Overview of Server and Network Fault Tolerance

Availability Guide for Application Design—525637-004

2-15

System Process Pairs

Synchronization

The disk process and the application each maintain a synchronization block containing

a synchronization identifier. When the system is operating normally, these

synchronization identifiers are routinely kept synchronized. In the event of a takeover

by the backup process, however, they provide a way to determine whether a write

operation finished, and therefore whether there is a need to retry the operation.

Under normal operating conditions, the synchronization identifier works as follows.

When the primary disk process receives a write request, its synchronization identifier is

incremented. It then checkpoints the synchronization block to the backup process at

the same time that it checkpoints the data. When the input or output is finished, the

primary process receives the completion status and sends a reply to the application.

The file system increments the application’s version of the synchronization identifier. At

this point, the application and the disk process are identical; that is, they are

synchronized.

If the primary process fails, the new primary process compares the synchronization

identifier on receiving the next message with the synchronization identifier of the last

processed message.
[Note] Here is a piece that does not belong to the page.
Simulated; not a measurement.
{"material": "P6₃mc ZnS(10-10) [4H polytype] on Fm-3m NaBr(110)", "family": "junctions of semiconductors and insulators", "design": {"substrate": "NaBr", "film": "ZnS P6_3mc", "fit": 1}, "method": "One abrupt interface between two stoichiometric slabs in vacuum, at 0 K, with the film strained to the substrate. Indices are on the axes of each space group's standard setting. Each crystal was relaxed beforehand in r²SCAN+rVV10 in VASP. The learned potential PET-MAD ranked its faces and endings, and with D3 chose the arrangement, and but for magnetic metals and some other magnets set the film's thinning and inner displacements and each slab's far face, which DFT holds as they are. r²SCAN+rVV10 in our DFT code (PAW, 480 eV, dipole correction) relaxed up to 6 Å on each side of the interface, and the same atoms of each slab alone, for up to three pairs of endings. The values are those of the pair with the highest work of separation less the cost of its two cuts, which is the potential's less what the bare slabs gain in DFT. Band edges are those of the unstrained bulk crystals in HSE06, plus any spin–orbit shift from r²SCAN in VASP, lined up by the atoms' potentials in each slab's middle, and followed to the interface along any field there.", "check_against_measurements": {"summary": "The valence offsets were compared with published measurements on 103 pairs, whatever face was measured, and the conduction offsets on 40, many of them derived from measured gaps. They were 0.91 and 0.93 eV off (root mean square). Half of the valence offsets were within 0.38 eV, but 19 missed by over 1 eV, and the worst by 3.9 eV. Sorted afterwards, those with a face that is said to be made neutral by a partly filled plane, or with a warning of a field, did no better than predicting no change, and those with a gap of over 6 eV were about 1.2 eV off. The work and the dipole are unchecked. About a fifth of the library was added after this comparison: most of its magnets, ordered alloys and semimetals, every crystal of over 24 atoms, and those with Pr, Nd or a noble gas.", "properties": {"valence offset": {"bar": "missed, with a mean error in a change of 0.92 eV, against a bar of 0.35 and 1.76 for predicting no change", "least_change_taken_as_resolved": "0.95 eV"}, "conduction offset": {"bar": "missed, with a mean error in a change of 0.70 eV, against a bar of 0.35 and 1.42 for predicting no change", "least_change_taken_as_resolved": "0.95 eV"}}}, "known_limit": "Our DFT code often warns that a k-mesh, which is shifted off Γ, lacks the crystal's symmetry. For 107 bulk crystals with that warning, the HSE06 gaps were within 0.1 eV of VASP's. Its effect on the slabs is untested.", "warnings": ["Nothing tests how far the two crystals would react in time, or whether this interface could be grown. Other faces, endings or oxygen contents can give very different values."], "substrate": {"formula": "NaBr", "space_group": "Fm-3m", "lattice_lengths_A": [5.89, 5.89, 5.89], "face": "(110)", "cells_in_the_ending": 1, "outer_planes_before_relaxing": "NaBr, NaBr at 2.1 Å", "on_the_relaxed_bare_face": "each element's outermost atom lies at a depth of 0.0 Å for Br and 0.2 Å for Na", "hse06_gap_eV": 5.34, "r2scan_rvv10_gap_without_spin_orbit_coupling_eV": 5.01, "spin_orbit_coupling_included": true, "bare_ionisation_energy_eV": 6.93, "bare_electron_affinity_eV": 1.59}, "film": {"formula": "ZnS", "space_group": "P6_3mc", "lattice_lengths_A": [3.796, 3.796, 12.425], "face": "(10-10)", "cells_in_the_ending": 1, "outer_planes_before_relaxing": "ZnS, Zn₂S₂ at 1.1 Å, ZnS at 2.2 Å", "on_the_relaxed_bare_face": "each element's outermost atom lies at a depth of 0.0 Å for S and 0.6 Å for Zn", "note": "The lattice lengths are the unstrained crystal's, and the bare levels the strained film's.", "hse06_gap_eV": 3.44, "r2scan_rvv10_gap_without_spin_orbit_coupling_eV": 2.73, "spin_orbit_coupling_included": true, "bare_ionisation_energy_eV": 6.8, "bare_electron_affinity_eV": 3.36}, "fit": "3 cells of ZnS(10-10) on 6 of NaBr(110), with [1-210] along [001], in 147.2 Å² and 252 atoms; the film is strained by +3.5% and +0.6% in the plane and −1.7% along its normal", "values": {"valence_offset_eV": 1.19, "conduction_offset_eV": -0.7, "work_of_separation_J_per_m2": 0.36, "shortest_distance_across_A": 2.55, "interface_dipole_eV": 1.07, "alignment": "straddling (type I), with the lower conduction edge in ZnS and the higher valence edge in ZnS"}, "standard_errors": {}, "definitions": {"valence_offset_eV": "The film's valence edge less the substrate's.", "conduction_offset_eV": "The film's conduction edge less the substrate's.", "work_of_separation_J_per_m2": "The energy to part the interface into two relaxed slabs, with the film still strained.", "shortest_distance_across_A": "The shortest distance between an atom of the substrate and one of the film.", "interface_dipole_eV": "How far joining raises the film's levels against the substrate's, from where a common vacuum level puts them."}, "search": ["the learned potential PET-MAD, with D3's dispersion, relaxed 32 placings, and has a work of separation of 0.41 J/m² for this one", "NaBr ends, before relaxing and in one cell of its face, in NaBr, NaBr at 2.1 Å", "ZnS ends, before relaxing and in one cell of its face, in ZnS, Zn₂S₂ at 1.1 Å, ZnS at 2.2 Å", "this ZnS is the 4H polytype, with four planes of anions to a repeat"], "other_endings": [], "bonding": "shortest distance across 2.55 Å (Zn–Br, the film's atom first); contacts within 1.17 times their covalent radii and 0.7 Å of both atoms' shortest: Zn–Br 2.7 per nm² at 2.55–2.66 Å, S–Na 2.7 per nm² at 2.87–3.11 Å, Zn–Na 2.7 per nm² at 3.10–3.30 Å", "structure": {"cell_A": [[0.0, 11.78, 0.0], [-12.495, 0.0, 0.0], [0.0, 0.0, 50.4]], "symbols": "Na Br Na Br Na Br Na Br Na Br Na Br Na Br Na Br Na Br Na Br Na Br Na Br Na Br Na Br Na Br Na Br Na Br Na Br Na Br Na Br Na Br Na Br Na Br Na Br Na Br Na Br Na Br Na Br Na Br Na Br Na Br Na Br Na Br Na Br Na Br Na Br Na Br Na Br Na Br Na Br Na Br Na Br Na Br Na Br Na Br Na Br Na Br Na Br Na Br Na Br Na Br Na Br Na Br Na Br Zn S Zn Zn S S Zn S Zn S Zn Zn S S Zn S Zn S Zn Zn S S Zn S Zn S Zn Zn S S Zn S Zn S Zn Zn S S Zn S Zn S Zn Zn S S Zn S Zn S Zn Zn S S Zn S Zn S Zn Zn S S Zn S Zn S Zn Zn S S Zn S Zn S Zn Zn S S Zn S Zn S Zn Zn S S Zn S Zn S Zn Zn S S Zn S Zn S Zn Zn S S Zn S Zn S Zn Zn S S Zn S Zn S Zn Zn S S Zn S Zn S Zn Zn S S Zn S Zn S Zn Zn S S Zn S Zn S Zn Zn S S Zn S", "substrate_atoms": 108, "positions_from_the_learned_potential_A": [[-8.33, 0.0, 6.86], [-8.32, 2.94, 6.64], [-6.24, 2.95, 8.67], [-6.25, 11.78, 8.8], [-8.33, 11.78, 10.88], [-8.33, 2.94, 10.83], [-6.25, 2.95, 12.93], [-6.25, 0.0, 12.93], [-8.33, 0.0, 15.01], [-8.33, 2.95, 15.01], [-6.25, 2.95, 17.1], [-6.25, 0.0, 17.1], [-8.34, 0.01, 19.18], [-8.32, 2.94, 19.08], [-6.34, 2.95, 21.29], [-6.27, 0.02, 21.26], [-8.17, 11.76, 23.64], [-8.53, 2.99, 23.04], [-8.33, 5.89, 6.86], [-8.32, 8.83, 6.64], [-6.24, 8.84, 8.67], [-6.25, 5.89, 8.8], [-8.33, 5.89, 10.88], [-8.33, 8.83, 10.83], [-6.25, 8.84, 12.93], [-6.25, 5.89, 12.93], [-8.33, 5.89, 15.01], [-8.33, 8.84, 15.01], [-6.25, 8.84, 17.1], [-6.25, 5.89, 17.1], [-8.36, 5.9, 19.13], [-8.32, 8.85, 19.08], [-6.32, 8.86, 21.28], [-6.3, 5.9, 21.14], [-8.34, 5.87, 23.4], [-8.49, 8.76, 23.04], [-4.17, 0.0, 6.86], [-4.16, 2.94, 6.64], [-2.07, 2.95, 8.67], [-2.08, 11.78, 8.8], [-4.17, 11.78, 10.88], [-4.16, 2.94, 10.83], [-2.08, 2.95, 12.93], [-2.08, 0.0, 12.93], [-4.16, 0.0, 15.01], [-4.16, 2.95, 15.01], [-2.08, 2.95, 17.1], [-2.08, 0.0, 17.1], [-4.16, 0.02, 19.19], [-4.12, 2.94, 19.24], [-1.98, 2.99, 21.32], [-1.86, 0.04, 21.6], [-4.3, 0.06, 23.23], [-4.02, 2.96, 23.21], [-4.17, 5.89, 6.86], [-4.16, 8.83, 6.64], [-2.07, 8.84, 8.67], [-2.08, 5.89, 8.8], [-4.17, 5.89, 10.88], [-4.16, 8.83, 10.83], [-2.08, 8.84, 12.93], [-2.08, 5.89, 12.93], [-4.16, 5.89, 15.01], [-4.16, 8.84, 15.01], [-2.08, 8.84, 17.1], [-2.08, 5.89, 17.1], [-4.16, 5.9, 19.17], [-4.12, 8.86, 19.24], [-1.98, 8.88, 21.33], [-2.04, 5.93, 21.41], [-4.43, 5.94, 23.15], [-4.03, 8.92, 23.22], [-0.0, 0.0, 6.86], [-12.49, 2.94, 6.64], [-10.4, 2.95, 8.67], [-10.41, 11.78, 8.8], [-0.0, 11.78, 10.88], [-12.49, 2.94, 10.83], [-10.41, 2.95, 12.93], [-10.41, 0.0, 12.93], [0.0, 0.0, 15.01], [0.0, 2.95, 15.01], [-10.41, 2.95, 17.1], [-10.41, 0.0, 17.1], [-12.49, 0.01, 19.2], [-0.02, 2.95, 19.21], [-10.36, 2.95, 21.07], [-10.45, 11.78, 21.36], [-12.1, 0.07, 23.63], [-0.23, 3.26, 24.11], [-0.0, 5.89, 6.86], [-12.49, 8.83, 6.64], [-10.4, 8.84, 8.67], [-10.41, 5.89, 8.8], [-0.0, 5.89, 10.88], [-12.49, 8.83, 10.83], [-10.41, 8.84, 12.93], [-10.41, 5.89, 12.93], [0.0, 5.89, 15.01], [0.0, 8.84, 15.01], [-10.41, 8.84, 17.1], [-10.41, 5.89, 17.1], [-0.03, 5.9, 19.15], [-0.02, 8.85, 19.22], [-10.35, 8.85, 21.11], [-10.49, 5.9, 21.23], [-12.31, 5.97, 23.35], [-0.22, 8.69, 24.09], [-10.6, 0.13, 43.14], [-0.18, 0.13, 43.76], [-0.98, 2.09, 42.77], [-7.25, 2.09, 42.11], [-3.28, 2.1, 42.73], [-9.45, 2.1, 42.66], [-3.72, 4.06, 41.67], [-6.26, 4.06, 41.6], [-10.3, 2.1, 40.38], [-0.11, 2.09, 40.46], [-0.84, 0.13, 39.4], [-7.07, 0.12, 39.37], [-3.18, 0.14, 39.38], [-9.41, 0.13, 39.43], [-3.93, 2.11, 38.36], [-6.28, 2.09, 38.38], [-10.18, 0.14, 37.23], [-0.03, 0.12, 37.2], [-0.81, 2.08, 36.17], [-7.06, 2.08, 36.19], [-3.15, 2.11, 36.16], [-9.4, 2.1, 36.19], [-3.93, 4.07, 35.13], [-6.28, 4.05, 35.15], [-10.18, 2.11, 34.0], [-0.03, 2.09, 33.97], [-0.81, 0.12, 32.93], [-7.06, 0.12, 32.95], [-3.15, 0.14, 32.93], [-9.4, 0.14, 32.96], [-3.93, 2.11, 31.89], [-6.28, 2.09, 31.92], [-10.18, 0.14, 30.76], [-0.03, 0.12, 30.74], [-0.81, 2.1, 29.74], [-7.11, 2.13, 29.74], [-3.15, 2.05, 29.69], [-9.44, 2.1, 29.7], [-3.99, 4.04, 28.79], [-6.31, 4.07, 28.7], [-10.06, 2.1, 27.39], [-0.02, 2.06, 27.54], [-1.06, 0.13, 27.02], [-7.2, 0.13, 26.68], [-3.21, 0.11, 26.3], [-9.52, 0.12, 26.31], [-4.23, 2.24, 25.7], [-6.43, 2.0, 25.59], [-10.6, 4.06, 43.14], [-0.18, 4.06, 43.76], [-0.98, 6.02, 42.77], [-7.25, 6.02, 42.11], [-3.28, 6.02, 42.73], [-9.45, 6.02, 42.66], [-3.72, 7.99, 41.67], [-6.26, 7.98, 41.6], [-10.3, 6.02, 40.38], [-0.11, 6.02, 40.46], [-0.84, 4.06, 39.4], [-7.07, 4.05, 39.37], [-3.18, 4.07, 39.38], [-9.41, 4.06, 39.43], [-3.93, 6.03, 38.36], [-6.28, 6.01, 38.38], [-10.18, 4.07, 37.23], [-0.03, 4.05, 37.2], [-0.81, 6.01, 36.17], [-7.06, 6.01, 36.19], [-3.15, 6.03, 36.16], [-9.4, 6.03, 36.19], [-3.93, 8.0, 35.13], [-6.28, 7.98, 35.15], [-10.18, 6.03, 34.0],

Depending on whether the synchronization identifiers match, the

new message is either assumed to be a duplicate and ignored, or it is accepted as a

new request and processed.

Consider how synchronization works in the following possible failure situations:

•

The primary process fails before the checkpoint occurs.

•

The primary process fails after the checkpoint occurs.

If the primary disk process fails before the checkpoint occurs, no write operations have

been performed against the disk. The backup disk process and the application are still

synchronized; that is, their synchronization identifiers are the same. The file system

automatically retries the request to the backup process when it receives a path error on

its message to the primary process. On receipt of the new message, the

synchronization identifier in the backup is incremented. Because the synchronization

identifiers do not match, the backup process processes the request as a new request.
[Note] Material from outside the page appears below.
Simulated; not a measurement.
{"formula": "Ba2LaCo2TaO8", "space_group": "P2/m", "property": "magnetic ground state among collinear orders", "method": {"name": "r²SCAN+U (U = 2.3 eV on Co)", "program": "dft", "known_error": "On oxides and halides with a U in our tests, it told rightly whether a magnet has a net moment or is an antiferromagnet in 158 of 184, missed measured ordered moments by 0.3 μB on average, and gave an order to 10 of 11 that really have none."}, "notes": ["The moments are spins alone, and a site's is that within a sphere whose radius is about 0.4 of its atom's shortest bond.", "The values with spin–orbit coupling rest on a further run, with no atom moved and the spins started along c. All the others leave it out.", "In our tests on oxides, the gap in r²SCAN with a U missed measured ones by 0.5 eV on average, and was about as often too wide as too narrow.", "With a U, an order of the d orbitals can distort a crystal far more than it really does."], "caution": "Some of these results are doubtful; see the notes after them.", "values": {"magnetic_order": "antiferromagnetic", "kind_of_order_is_decided_in_this_method": true, "net_moment_μB_per_formula_unit": 0.0, "site_moments_μB": {"Co": [2.46, -2.46]}, "with_spin_orbit": {"sizes_of_spin_moments_μB": {"Co": 2.46}}, "without_it_on_the_same_k_points": {"sizes_of_spin_moments_μB": {"Co": 2.46}}, "list_of_orders": [{"order": "the ground state's order (spins opposed in all of the Co–Co pairs at 3.69 Å, all at 4.03 Å and all at 8.15 Å)", "energy_meV_per_magnetic_atom": -64}, {"order": "spins opposed in all of the Co–Co pairs at 3.69 Å, all at 4.03 Å and none at 8.15 Å", "energy_meV_per_magnetic_atom": -63}, {"order": "spins opposed in none of the Co–Co pairs at 3.69 Å, all at 4.03 Å and all at 8.15 Å", "energy_meV_per_magnetic_atom": -61}, {"order": "spins opposed in none of the Co–Co pairs at 3.69 Å, all at 4.03 Å and none at 8.15 Å", "energy_meV_per_magnetic_atom": -60}, {"order": "parallel spins", "energy_meV_per_magnetic_atom": 0}]}, "structure": {"cell": {"a": 4.033, "b": 4.026, "c": 11.835, "beta": 90.16}, "sites": [["Ba", "2m", 0.0066, 0, 0.3051], ["La", "1a", 0, 0, 0], ["Co", "2n", 0.4934, 0.5, 0.8459], ["Ta", "1h", 0.5, 0.5, 0.5], ["O", "1f", 0, 0.5, 0.5], ["O", "1g", 0.5, 0, 0.5], ["O", "2m", 0.4975, 0, 0.1308], ["O", "2n", 0.0031, 0.5, 0.8679], ["O", "2n", 0.4951, 0.5, 0.3351]], "relaxed_in": "r²SCAN+U (U = 2.3 eV on Co)", "starting_structure": "a calculated one from the Open Quantum Materials Database"}, "ground_state": {"method": "r²SCAN+U", "program": "dft", "energy_above_hull_meV_per_atom": 16}, "notes_on_the_results": {"notes": ["By their coarse meshes of k-points, the list's energies can be several meV off.", "The crystal's structure is within 0.1 Å of space group P4/mmm.", "The crystal's relaxation began in space group P4/mmm with 14 atoms in the primitive cell, and didn't keep that symmetry.", "Spins are opposed in all of the Co–Co pairs at 3.65 Å and in all at 4.03 Å. The spins form (1 1 −2) layers 1.0 to 1.6 Å apart, two up and two down. In the usual tetragonal axes of the undistorted crystal, they are (112) layers. The pairs that O bridges at over 140° are Co–O–Co at 4.03 Å (164 to 165°), all opposed.", "This is the lowest state found from 17 collinear starts. The list's distances and energies, per Co, are from rougher runs with fewer k-points, on the structure relaxed from parallel spins. With the two compared states relaxed and with the full k-points, this state lies 67 meV per Co below parallel spins. The list leaves out further states, from −45 up. In the list, the state at 0 is a metal.", "The electrons with a U may settle in several states, and this is the lowest that a search found in this cell. The orbitals with a U have less symmetry than the starting structure, and the atoms were free to follow."]}}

If the primary process fails after the checkpoint occurs, the backup process will have

the updated synchronization identifier and the information it needs to complete the

operation. The write operation is performed in its entirety by the backup process since

there is no way of knowing whether the primary process failed before, during, or after

the write. In this way, the write operation is assured completion regardless of when the

primary process failed. The completion status of the operation is saved, but the backup

process cannot reply to the application since it has not received a request from it. The

backup process now begins to process new requests as they are received on its

queue. When it receives the retry from the file system, the synchronization identifiers

match; the operations will not be performed, but the status will be returned so that the

application and the disk process are once again synchronized.